I’ve become what I aspire not to be: a lax blogger.
I love surfing around and reading peoples’ blogs. It’s exciting to me to read about all the goings on in the lives of my friends.
Somewhere along the line, I got off track with updating my own blog.
I’ll be frank with you…I think it’s cheesy and cliche to not blog for a really long time and then come back and write a blog about how bad of a blogger you are. And yet, here I am doing that very thing.
It’s amusing to me that people admit things like that. People who read the blog are already aware that the person has not blogged in a long time. So why talk about it? Although, I also find it gratifying to read someone’s web apology for a lack of blogging. *shrug*
Moving on. What have I learned lately? Well, the biggest thing I’ve learned is that humility is a personal responsibility. “What’s that mean, Lindsay?” It means that humility is something that always needs to be tended. It always needs to be cultivated. It always needs to be pursued. It always needs to be monitored. It always needs attention.
To me, responsibility means all those things I listed above. Humility can’t be apathetic because apathetic humility leads to pride. A lack of care for humility leads to an excess growth of pride.
For all of my life as a commited follower of Christ, I’ve struggled with humility. I would either be totally lacking in confidence, thinking of myself as totally unworthy of anything. Or, I’d be completely overconfident and haughty. Instead of finding balance in the middle, I’d teeter and fall from one side to the other.
After I moved to TN, I started attending New Song Christian Fellowship. My pastor teaches that “humility is confidence properly placed in Christ.” So, with humility there can be confidence, but it needs to be placed in Christ. Not in the flesh.
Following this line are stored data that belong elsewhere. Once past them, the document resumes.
Simulation summary

[RPA@r2SCAN] MoNi2Al in P4/mmm: energy of formation = -0.3 eV per atom
[PET-OMat-S+D3(BJ) (machine-learned potential)] SrSnN2 in I-42d: energy of formation = -0.5 eV per atom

* Sn$_2$GeSi$_2$ [C2/m]: vdW-DF3-opt1 density of states within about 0.2 eV of the Fermi level 0.051 states/eV per atom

formula, symmetry, case, functional, work function φ [eV]
ZrTiN2, R-3m, "(11-20) surface, 7.8 Å film", r²SCAN, 2.65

| crystal | space group | theory | remark | bulk modulus [GPa] | measured |
|---|---|---|---|---|---|
| Ba3Sr2Ca | Cmmm | PBEsol | - | 11 | - |
| intermetallic Y3Ir2Pd | Cmmm | HSE06 | - | 122 | - |
| sodium rhodium sulfide (NaRhS2) | P-3m1 | PBEsol | - | 74 | - |
| AgInS2 | C2/m | PBEsol | - | 62 | AgInS2 (chalcopyrite, I-42d): bulk modulus 54.1 GPa |
| intermetallic La4Ir4Zn3Pd | P2/m | PBEsol | - | 133 | - |
| intermetallic VNi2Zn | P4/mmm | PBEsol | - | 197 | - |
| intermetallic Ta4VNi | Amm2 | PET-OMat-S (machine-learned potential) | - | 189 | - |
| iron aluminum germanide (Fe3AlGe) | R-3m | MACE-MPA-0 (machine-learned potential) | - | 112 | - |
| SiTeS | C2 | r2SCAN+D3(BJ) | - | 12 | - |
| La4CoTe2 | I4/mmm | PBEsol | - | 59 | - |
| intermetallic Zr2NiPt | Pmc2_1 | MACE-MPA-0 (machine-learned potential) | - | 137 | - |
| cesium sodium platinum arsenide (CsNaPtAs2) | Cmcm | PET-OMat-S+D3(BJ) (machine-learned potential) | doubtful: it relaxed to a cell whose proportions differ from the given one's by over 8% | 27 | - |
| SrZnCl4 | I41/a | SevenNet-0 (machine-learned potential) | - | 33 | - |
| intermetallic TiPt2Ga | P6_3/mmc | PET-OMat-S (machine-learned potential) | - | 179 | - |
| intermetallic MgRuNiAl | F-43m | PBEsol | - | 156 | - |
| intermetallic Fe2Al | P-3m1 | PBEsol | - | 170 | - |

When calcite-type VBO3 (element: V) is calculated with PBEsol+U+V, the mean linear-response U is 6.07 eV, the mean extended Hubbard parameter V for metal–ligand pairs (linear response) is 1.03 eV and the d-state share of the valence band edge calculated with PBEsol+U+V is 28 %.
When Li2NiTcO4 (P2/m) (element: Tc) is calculated with PBEsol+U+V, the mean linear-response U is 4.33 eV, the mean extended Hubbard parameter V for metal–ligand pairs (linear response) is 0.85 eV and the d-state share of the valence band edge calculated with PBEsol+U+V is 23 %.
When Na2NiF5 (Immm, orthorhombic) (element: Ni) is calculated with PBEsol+U+V, the mean linear-response U is 7.62 eV, the mean extended Hubbard parameter V for metal–ligand pairs (linear response) is 1.12 eV and the d-state share of the valence band edge calculated with PBEsol+U+V is 21 %.
When Ca2MnCl6 (C2/m, monoclinic) (element: Mn) is calculated with PBEsol+U+V, the mean linear-response U is 4.95 eV, the mean extended Hubbard parameter V for metal–ligand pairs (linear response) is 0.05 eV and the d-state share of the valence band edge calculated with PBEsol+U+V is 17 %.
When LiMnVO4 (Cmcm, orthorhombic) (element: Mn) is calculated with PBEsol+U+V, the mean linear-response U is 7.04 eV, the mean extended Hubbard parameter V for metal–ligand pairs (linear response) is 1.03 eV and the d-state share of the valence band edge calculated with PBEsol+U+V is 28 %.
When NaFeOSe (Pna21, orthorhombic) (element: Fe) is calculated with PBEsol+U+V, the mean linear-response U is 5.92 eV, the mean extended Hubbard parameter V for metal–ligand pairs (linear response) is 0.94 eV and the d-state share of the valence band edge calculated with PBEsol+U+V is 6 %.
We ran PBEsol+U+V on Cu2V2O7 (Fdd2, orthorhombic) (element: Cu) and found that its mean linear-response U is 9.86 eV, its mean extended Hubbard parameter V for metal–ligand pairs (linear response) is 1.31 eV and its d-state share of the valence band edge calculated with PBEsol+U+V is 7 %.
When FeF3 (Im-3, cubic) (element: Fe) is calculated with PBEsol+U+V, the mean linear-response U is 6.04 eV, the mean extended Hubbard parameter V for metal–ligand pairs (linear response) is 1.44 eV and the d-state share of the valence band edge calculated with PBEsol+U+V is 14 %.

Within PBE, MgRuSb2 [R3m] is found to have an E$_{form}$ of 0.27 eV/atom.

In the lab, GaSb (F-43m) shows a band gap of 0.67 eV. gallium antimonide (GaSb) was studied in HSE06+D3(BJ)-ATM+SOC, where its calculated E$_g$^dir equals 0.665 eV.

trigonal SiSbBr [P3m1] (in the unit cell of SiSbI) was studied in LDA, where its average Fermi velocity equals 3.774 10⁵ m/s.

Within rev-vdW-DF2, monoclinic W$_3$MoS$_6$Se$_2$ [Cm] (uniaxial [001] strain of +1.6%, laterally clamped) (remark: doubtful) is found to have an average electron effective mass of 0.56 m₀.

V2TaMoP4 [P-6m2] was studied in MACE-MPA-0 (machine-learned potential), where its mean atomic volume equals 14.2 Å^3/atom.

rhombohedral Ti$_3$ZrN$_4$ [R$\bar{3}$m] ((0001) biaxial strain, ε = +1.6%) was studied in GFN1-xTB (tight binding), where its mean atomic volume equals 9.6 Å^3/atom.

monoclinic MoSnMn$_2$O$_7$ [Cm] ((001) in-plane biaxial strain of +2%, no out-of-plane cell relaxation) was studied in LDA (remark: doubtful), where its orientationally averaged effective hole mass (harmonic average) equals 1.819 m₀.

A freestanding sheet of CaH$_4$ZnO$_4$ (in-plane strain: -1%, biaxial) was studied in rev-vdW-DF2, where its E$_{vac}$ − E$_{CBM}$ equals 0.96 eV.

Within PBEsol, CdZnSi2O6 [R3] (+4.5% biaxial strain in the (0001) plane, other dimensions held) (remark: doubtful) is found to have an orientationally averaged effective hole mass (harmonic average) of 2.620 m₀.

Within r²SCAN, trigonal FeLiS$_2$ [P$\bar{3}$m1] is found to have a maximum spin magnetic moment on a single atom of 1.075 Bohr magnetons.

Within PBE, monoclinic SnSi$_5$C$_6$ [Cm] is found to have a length of lattice vector a of 5.502 Å, a cell parameter along the b axis of 9.538 Å, a c of 5.497 Å, a calculated density of 4.043 g/cm^3, an average nearest-neighbor distance ⟨d$_{NN}$⟩ of 1.911 Å and a conventional unit cell angle β of 109.4 °.

Within r2SCAN+D3(BJ), monoclinic Pt$_2$SnTaSe$_8$ [P2/m] is found to have a D(E) averaged from about 0.4 eV below to about 0.4 eV above E$_F$ of 0.438 states/eV per atom.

Computed values

AgBiSeF2 [Cmcm]
functional: GW (G₀W₀@r2SCAN)
theoretical band gap: 3.16 eV

ZrTi2MoGe2 [#99]
functional: HISS
theoretical band gap: 0.00 eV

Ga2InNAs2 [Imm2]
functional: DFT (PBEsol)
theoretical band gap: 0.00 eV

InGa3P3Sb [#156], biaxial ε∥ = -0.8%, (11-20) plane
functional: HSEsol+SOC
remark: doubtful: so small a gap may close between the k-points
theoretical band gap: 0.10 eV

barium orthogermanate (Ba2GeO4) [#139], in the unit cell of Ba2SnO4
functional: rMGGAC
theoretical band gap: 2.97 eV

selenium disulfide (SeS2) [#5]
functional: rev-vdW-DF2
remark: doubtful: it relaxed to a cell whose proportions differ from the given one's by over 8%
theoretical band gap: 1.19 eV

GaAl3N4 [#12], biaxial ε∥ = -1%, (001) plane
functional: hybrid DFT (HSE06)
theoretical band gap: 4.64 eV
measured: GaAl3N4 (alloy, P63mc): band gap 5.2 eV (film, doped, 295 K, photoluminescence)

ScAgO2 [#194]
functional: GW (G₀W₀@PBE)
theoretical band gap: 3.54 eV
measured: ScAgO2 (R-3m): optical gap 3.8 eV (powder, diffuse reflectance)

monoclinic indium tantalate
functional: B3PW91
theoretical band gap: 5.53 eV

As2OSeS [#1]
functional: DFT-LDA
remark: doubtful: it relaxed to a cell whose proportions differ from the given one's by over 8%
theoretical band gap: 0.59 eV

InGeCrF6 [P3], on the lattice of InSnCrF6
functional: LDA+U+SOC
theoretical band gap: 2.06 eV

BaBO3 [P1]
functional: r2SCAN0
theoretical band gap: 6.44 eV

Simulation summary

Formula	Space group	Theory	Result
Sn5La12S28	P1	r2SCAN+rVV10	distance to the next valence band 0.00 eV
Ag5Co2F12	C2/m	r2SCAN+U	elastic constant (C11) 83.9 GPa; elastic constant (C12) 55.3 GPa; elastic constant (C13) 43.2 GPa; elastic constant (C22) 115 GPa; elastic constant (C23) 41.0 GPa; elastic constant (C33) 53.1 GPa
UHg2Cs2Te4	P2/m	r2SCAN+rVV10	volume 38.8 Å³/atom
Au3MgBa4	Pmm2	r2SCAN	shear modulus 9.5 GPa; Young's modulus 25.3 GPa; Poisson ratio 0.33; density 6.70 g/cm³; hydrostatic bulk modulus 24.7 GPa; universal anisotropy index 0.32
ZnRh2W	P4/mmm	r2SCAN	states at the Fermi level 0.49 per eV per atom
Rh4GeSb3	Pm	r2SCAN	elastic constant (C44) 76.1 GPa; elastic constant (C55) 86.7 GPa; elastic constant (C66) 91.1 GPa; elastic constant (C15) 8.2 GPa; elastic constant (C25) 1.8 GPa; elastic constant (C35) -1.4 GPa
Zr4Ti2Ga3C3	C2/c	r2SCAN	electrons per atom (filled shells, Ga 4p) 2.3; band centre from the Fermi level (filled shells, Ga 4p) -2.25 eV; electrons per atom (filled shells, C 2p) 3.3; band centre from the Fermi level (filled shells, C 2p) -3.21 eV
Y2NS	P6_3/mmc	r2SCAN	mean Bader basin volume (Y) 14.3 Å³; mean Bader basin volume (N) 17.2 Å³; mean Bader basin volume (S) 25.5 Å³
Ba6TeSe2S3	C2/m	r2SCAN + spin-orbit coupling	valence spin splitting 0.00 meV; valence spin splitting coefficient α 0.00 eV Å; conduction spin splitting 0.00 meV; conduction spin splitting coefficient α 0.00 eV Å
YbKAsS4	P2_1/m	r2SCAN+rVV10	field gradient Vzz (K) 0.97 ×10²¹ V/m²; field gradient's asymmetry (K) 0.04; quadrupole coupling size (K) 1.41 MHz; highest NQR line (K) 0.705 MHz; field gradient Vzz (As) -0.72 ×10²¹ V/m²; field gradient's asymmetry (As) 0.06
Ba6Pt2Ag	R3	r2SCAN	elastic constant (C11) 25.8 GPa; elastic constant (C12) 10.5 GPa; elastic constant (C13) 11.5 GPa; elastic constant (C33) 32.9 GPa; elastic constant (C44) 9.0 GPa; elastic constant (C14) -0.5 GPa
Cr3Co3B4	Amm2	r2SCAN	bulk modulus 223 GPa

Simulation summary

| Formula | Symmetry | Method | Result |
|---|---|---|---|
| HfNbO4 | I4_1md, no. 109 | r2SCAN | shear modulus of elasticity 85.8 GPa; modulus of elasticity 229 GPa; Poisson ratio (ν) 0.33; density 7.54 g cm⁻³; incompressibility K 231 GPa; universal anisotropy factor A_U 1.6 |
| SrAu2Sn2 | C2/m, no. 12 | r2SCAN | unscreened Drude plasma energy 5.59 eV; minimum Drude plasma frequency over polarization directions 5.30 eV; lowest plasmon energy 12.10 eV; localized surface plasmon resonance quality factor −ε_1/ε_2 at 633 nm 0.15; solar absorptance α_s (opaque) 40 %; visible light transmittance of a 10 nm film 30 % |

That makes it so simple. It’s not about shoving down confidence. It’s not about bolstering confidence. It’s about placing it in the right place. When I fully realize that God is the One who will never fail and He is the only thing worthy of total faith and devotion, that brings me low. Not low in a bad way. But just lower in comparison to His awesome glory and splendor. It elevates Him above me and puts me in my place. A place of humble submission to His direction and plan. It also takes the pressure off me to portray a flawless facade.
Back to personal responsibility. My perspective of that has changed. I used to be focused on keeping up appearances or scrambling to make myself not feel worthless. Now I realize it’s my responsibility to stay humbly submitted under God’s hand.
That pretty much sums it up. I’ve learned other things, but that concept is resounding the loudest in my head. Hopefully it will create a ping in your head, too.